A term popularised by Julia Kristeva in her analysis of Bakhtin’s concepts Dialogism and Carnival, intertextuality is a concept that informs structuralist poststructuralist deliberations in its contention that individual texts are inescapably related to other texts in a matrix of irreducible plural and provisional meanings. The term is used to signify the multiple ways in which any one literary text is made up of other texts, by means of its implicit or explicit allusions, citations, its repetitions and transformations of the formal and substantive features of earner texts, or simply its unavoidable participation in the common stock of linguistic and literary conventions and procedures that are “always already” in place.
In Kristeva’s formulation, any text is an “intertext” — the site of an intersection of numberless texts and existing only through its relation with other texts. This idea was anticipated in Barthes’ idea of the text as “a tissue of quotations”, as “fluid”, with many levels of meaning. The concept of intertextuality defuses the traditional humanist notion of the text as a self-contained, autonomous entity in the view that it is but a weave” of codes from other texts or discourses such as that of history, social conditions, philosophy, theology and so on.

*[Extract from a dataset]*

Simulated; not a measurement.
{"formula": "V2MoAl", "space_group": "Ama2", "property": "relaxed structure and formation energy", "method": {"name": "r²SCAN", "program": "dft", "known_error": "On magnetic metals in our tests, it missed measured formation enthalpies by 0.08 eV per atom and volumes by 2% on average. Its competing phases and elements may have used any of our builds. Put on one zero, their energies agreed within 0.13 meV per atom in nine of ten, but about one magnetic run in fifty ended in another state."}, "notes": ["A learned potential took the relaxation's first steps, and DFT finished it. No distortion of lower symmetry was looked for, except any that an order of spins or orbitals brings, so the crystal may be unstable against one.", "The hull is built from a list of measured and predicted phases of these elements, in the same method. Most of those were relaxed by a learned potential and then loosely by DFT, which in a few left the potential's cell as it was.", "In our tests the cohesive energies of 22 transition metals missed by 0.4 eV per atom on average, and a compound carries its elements' errors in proportion.", "The states at the Fermi level are averaged over about 0.1 eV.", "A label such as V1 counts that element's sites, in the structure's order.", "The formation energy is relative to bcc V, bcc Mo and fcc Al.", "Our list of phases has no other structure of this formula, so none was compared."], "caution": "Some of these results are doubtful; see the notes after them.", "values": {"formation_energy_eV_per_atom": -0.231, "energy_above_hull_meV_per_atom": 45, "cohesive_energy_eV_per_atom": 4.87, "band_gap_eV": 0.0, "states_at_fermi_level_per_eV_per_atom": 0.85, "unenhanced_sommerfeld_coefficient_mJ_per_K2_per_mol_of_atoms": 2.01, "density_g_per_cm3": 6.59, "volume_Å3_per_atom": 14.17, "magnetic_order": "ferromagnetic", "kind_of_order_is_decided_in_this_method": false, "net_moment_μB_per_formula_unit": 0.96, "dimensions_of_bonding": 3, "is_polar": true, "nearest_neighbours_Å": {"V–Mo": 2.39, "V–V": 2.42, "V–Al": 2.69}, "neighbours": {"V1": "6 V (2 at 2.42, 2 at 2.90 and 2 at 3.03 Å), 4 Al (2 at 2.70 and 2 at 2.71 Å) and 4 Mo (2 at 2.94 and 2 at 2.96 Å)", "V2": "4 Mo (1 at 2.39, 1 at 2.45 and 2 at 2.96 Å), 4 Al (3 at 2.69 and 1 at 2.71 Å) and 6 V (2 at 2.90, 2 at 3.01 and 2 at 3.03 Å)", "Mo": "8 V (2 at 2.39 to 2.45 and 6 at 2.94 to 2.96 Å), 4 Al (3 at 2.71 and 1 at 2.74 Å) and 2 Mo at 2.98 Å", "Al": "8 V (3 at 2.69, 2 at 2.70 and 3 at 2.71 Å) and 4 Mo (3 at 2.71 and 1 at 2.74 Å) [icosahedron]"}, "lowest_mixture_of_other_formulas": [{"formula": "V3Al", "space_group": "Fm-3m", "share_of_atoms": 0.6, "formation_energy_eV_per_atom": -0.278, "structure_is_from": "our own calculations"}, {"formula": "VMo5Al2", "space_group": "P-4m2", "share_of_atoms": 0.4, "formation_energy_eV_per_atom": -0.274, "structure_is_from": "OQMD"}], "energy_above_that_mixture_meV_per_atom": 45}, "structure": {"cell": {"a": 4.842, "b": 6.796, "c": 6.888}, "sites": [["V", "4a", 0, 0, 0], ["V", "4b", 0.25, 0.1311, 0.3826], ["Mo", "4b", 0.25, 0.3719, 0.129], ["Al", "4b", 0.25, 0.2543, 0.7535]], "relaxed_in": "r²SCAN", "before_relaxation": {"source": "a calculated one from the Open Quantum Materials Database", "space_group": "Ama2", "cell": {"a": 4.859, "b": 6.756, "c": 6.966}, "sites": [["V", "4a", 0, 0, 0], ["V", "4b", 0.25, 0.1369, 0.3885], ["Mo", "4b", 0.25, 0.3698, 0.1317], ["Al", "4b", 0.25, 0.2577, 0.7562]]}}, "notes_on_the_results": {"notes": ["The relaxed crystal is itself among the listed phases, one from OQMD.", "The magnetic order is undecided, since the lowest states are too close to rank with confidence. DFT often gives a metal weak moments that the real one lacks, so this one's may not be real."]}, "run_times": {"relaxation_and_ground_state": ["The learned potential PET-OMat, first guess at the structure, which DFT may not use (8 atoms): 10 s on 4 vCPUs (AMD EPYC).", "r²SCAN single point, 5 runs (8 atoms): from 14 s (288 k-points, light settings) to 50 s (288 k-points, spin-polarised, light settings) on 4 vCPUs (Intel Xeon), summing to 2.2 min.", "r²SCAN single point, 7 runs (spin-polarised): from 15 s to 2.1 min (both of those: 16 atoms, 144 k-points, light settings) on 16 vCPUs (Intel Xeon), summing to 7.1 min.", "r²SCAN relaxation, 2 runs (spin-polarised, 7 steps): 24 s (8 atoms, 320 k-points) and 47 s (16 atoms, 160 k-points) on 16 vCPUs (Intel Xeon).", "r²SCAN single point (8 atoms, 288 k-points, spin-polarised, light settings): 5.8 min on 4 vCPUs (Intel Xeon).", "r²SCAN single point, 2 runs (spin-polarised, light settings): 60 s (8 atoms, 288 k-points) and 2.4 min (16 atoms, 144 k-points) on 16 vCPUs (Intel Xeon).", "r²SCAN single point with band energies (8 atoms, 800 k-points, bands at 301 k-points, spin-polarised): 27 s on 16 vCPUs (Intel Xeon).", "Together these used 3.8 vCPU-hours."]}}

Intertextuality vindicates the Derridean view that there is nothing outside the text — which means that all meanings reside in the interpretation and re-interpretation of texts and that no text exists outside its interpretation. The intertextual productions are thus fundamental to literary production, involving particular ways of seeing based on power relations, forms of resistance and so on, which have their import in various theoretical disciplines including Marxism, Feminism and Postcolonialism.